How to grow Tissue Culture Plants?

How to grow Tissue Culture Plants?

Simple step by step Deflasking procedure: 

  1. Open the flask (plastic container) in a shaded, cool, and most importantly, clean environment.
  2. Carefully remove the plants and rinse off any gel remaining on the roots. It is important that this is removed, as it will encourage fungal growth once exposed to non-sterile conditions. A useful technique is to open the flask and pour some lukewarm water in it. Swirl the flask so that the entire clump of plants, along with jelly, loosens up and starts to swirl with the swirling action. Then carefully tip this plant and gel clump into lukewarm water, and then carefully separate jelly from roots/plants base. This not only makes it easier to clean off all the gel, the roots tend to suffer less damage this way.
  3. Remove plantlets from only one flask at a time and plant them quickly. It is best to plant in the morning, before temperatures begin to climb significantly.
  4. Use sterilised potting mix (if possible) with relatively low nutrient concentration.

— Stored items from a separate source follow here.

Calculated properties

orthorhombic CsS in Immm by hybrid DFT (HSE06) => theoretical lowest direct bandgap 2.947 eV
| Crystal | Symmetry | Case | Theory | Result |
|---|---|---|---|---|
| tetragonal tungsten disilicide | - | (110) face | r2SCAN | ΔE_ads of undissociated CO2 at the r²SCAN level -0.66 eV |
| Ti2In2N | R-3m | - | r2SCAN | mean atomic volume 16 A^3/atom |
| Bi2GeTe4 | R-3m, No. 166 | - | r2SCAN+D4 | exfoliation energy normalised by in-plane area 15.4 meV/Å^2; E_exf (no vdW term) 4.69 meV/Å^2 |
| Ta3ZrB4 | Pmm2, No. 25 | - | r2SCAN | net magnetic moment μ 0.0 Bohr magnetons per atom |
| Hg2SiO4 | Pbcn, No. 60 | - | r2SCAN+D4 | mean atomic volume 15 A^3/atom |
| ordered Hf0.5Zr0.5N | R-3m, No. 166 | - | LDA | mean atomic volume 11 A^3/atom |
| V5Cr | Cmmm | - | r2SCAN | shear modulus 35 GPa; tensile modulus 97 GPa |
| ScFeSi | Pnma | - | r2SCAN | D_calc 4.64 g/cm^3; formation energy ΔEcp relative to the most competing phases -5 meV per atom; cohesion energy 5.06 eV per atom; D(EF) 0.41 per eV per atom |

Computed values

At the r2SCAN level, Cu2P7 in C2/m shows a bulk/shear modulus ratio of 1.35, a speed of longitudinal sound waves of 6.59 km/s, a transverse sound velocity of 4.02 km/s, an average speed of sound of 4.44 km/s, a Θ_D of 507 K and a theoretical minimum κ_L of 1.2 W/m-K.
At the r2SCAN level, NSn2Sr6 in P-3m1 shows a bulk/shear modulus ratio of 1.51, a speed of longitudinal sound waves of 3.62 km/s, a transverse sound velocity of 2.14 km/s, an average speed of sound of 2.37 km/s, a Θ_D of 222 K and a theoretical minimum κ_L of 0.43 W/m-K.
According to r2SCAN, β1-F6K2Th has a bulk/shear modulus ratio of 2.27, a speed of longitudinal sound waves of 4.00 km/s, a transverse sound velocity of 2.11 km/s, an average speed of sound of 2.36 km/s, a Θ_D of 279 K and a theoretical minimum κ_L of 0.73 W/m-K.
At the r2SCAN level, Al2C2Ca in P-3m1 shows a bulk/shear modulus ratio of 1.13, a speed of longitudinal sound waves of 9.77 km/s, a transverse sound velocity of 6.22 km/s, an average speed of sound of 6.84 km/s, a Θ_D of 867 K and a theoretical minimum κ_L of 2.2 W/m-K.
At the r2SCAN level, BaBe2(BO3)F3 in P63 shows a bulk/shear modulus ratio of 1.55, a speed of longitudinal sound waves of 5.84 km/s, a transverse sound velocity of 3.44 km/s, an average speed of sound of 3.81 km/s, a Θ_D of 499 K and a theoretical minimum κ_L of 1.4 W/m-K.
According to r2SCAN, Ca5CuGa4 in P4/mmm (remark: metallic, and in good metals electrons carry most of the heat) has a bulk/shear modulus ratio of 1.54, a speed of longitudinal sound waves of 4.56 km/s, a transverse sound velocity of 2.69 km/s, an average speed of sound of 2.98 km/s, a Θ_D of 308 K and a theoretical minimum κ_L of 0.67 W/m-K.
At the r2SCAN level, Ca2Ni7InP3 in I-4m2 (remark: metallic, and in good metals electrons carry most of the heat) shows a bulk/shear modulus ratio of 2.46, a speed of longitudinal sound waves of 5.81 km/s, a transverse sound velocity of 2.98 km/s, an average speed of sound of 3.34 km/s, a Θ_D of 410 K and a theoretical minimum κ_L of 1.1 W/m-K.
At the r2SCAN+rVV10 level, InGa4Sb5 in R3m shows a bulk/shear modulus ratio of 1.69, a speed of longitudinal sound waves of 4.11 km/s, a transverse sound velocity of 2.36 km/s, an average speed of sound of 2.62 km/s, a Θ_D of 252 K and a theoretical minimum κ_L of 0.51 W/m-K.
At the r2SCAN level, Cu2O8Ti3 in C2/m shows a bulk/shear modulus ratio of 2.07, a speed of longitudinal sound waves of 7.05 km/s, a transverse sound velocity of 3.82 km/s, an average speed of sound of 4.27 km/s, a Θ_D of 574 K and a theoretical minimum κ_L of 1.7 W/m-K.
According to r2SCAN+U+rVV10, Br3FrMn in P6_3/mmc has a bulk/shear modulus ratio of 1.96, a speed of longitudinal sound waves of 2.39 km/s, a transverse sound velocity of 1.32 km/s, an average speed of sound of 1.47 km/s, a Θ_D of 136 K and a theoretical minimum κ_L of 0.27 W/m-K.
According to r2SCAN, Cu4Se4Ti in I-42m has a bulk/shear modulus ratio of 2.13, a speed of longitudinal sound waves of 4.41 km/s, a transverse sound velocity of 2.37 km/s, an average speed of sound of 2.64 km/s, a Θ_D of 291 K and a theoretical minimum κ_L of 0.70 W/m-K.
At the r2SCAN level, CdMg2O3 in P-3m1 shows a bulk/shear modulus ratio of 1.75, a speed of longitudinal sound waves of 7.12 km/s, a transverse sound velocity of 4.05 km/s, an average speed of sound of 4.51 km/s, a Θ_D of 612 K and a theoretical minimum κ_L of 1.8 W/m-K.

We use peat moss + perlite (50:50). Ensure the potting mix has been watered, but is not too wet.
  5. Avoid planting in a potting mix that is hot (>25°C). During the first few weeks of growth, it is beneficial (but not required) to maintain air temperatures within a range of 18-23°C.
  6. Carefully plant each plantlet in the seedling tray cell, firming it in gently and ensuring that the base of the plant is in good contact with the potting mix. Any existing roots should be buried, and more will form if these are damaged or absent. Transfer this tray to a polyhouse, hothouse or humidity chamber, maintaining humidity at around 70%. If a humidity chamber is not available, a styrofoam box with two inches of wet sand at the bottom and a sheet of glass over the top will serve the purpose just as well. Cling wrap can also be used over the top with a few holes punched in it to allow air circulation. Sit the seedling tray on the wet sand. You can fit one seedling tray (48 cavities) in this makeshift chamber. For more seedling trays, a small polytunnel makes a good humidity chamber. It is portable and very easy to install. You can fit eleven 48-cavity seedling trays (approx. 500 plants) in it. This tunnel can be reused for growing herbs, raising seeds etc.
  7. After planting, you may spray the plants with a MoistureTrap solution for better results. This solution forms a protective film over the leaves and reduces rapid moisture loss from these baby plants, leading to faster hardening off. This product is also useful against frost-burn, sunburn, salt spray, windburn and transplanting losses.
  8. Keep the trays at 20-22°C in filtered light (direct sun will turn the mini-greenhouse into a mini-pressure cooker). By late spring, through summer and early autumn, shade screens must be used to reduce light levels. Up to 50% shade can be used during the peak of summer.
  9. As the plants develop, a mild liquid fertiliser can be sprayed to optimise plant growth rates. We use 20ml of 100% seaweed solution diluted in 10L of water every week or fortnight depending on the requirement.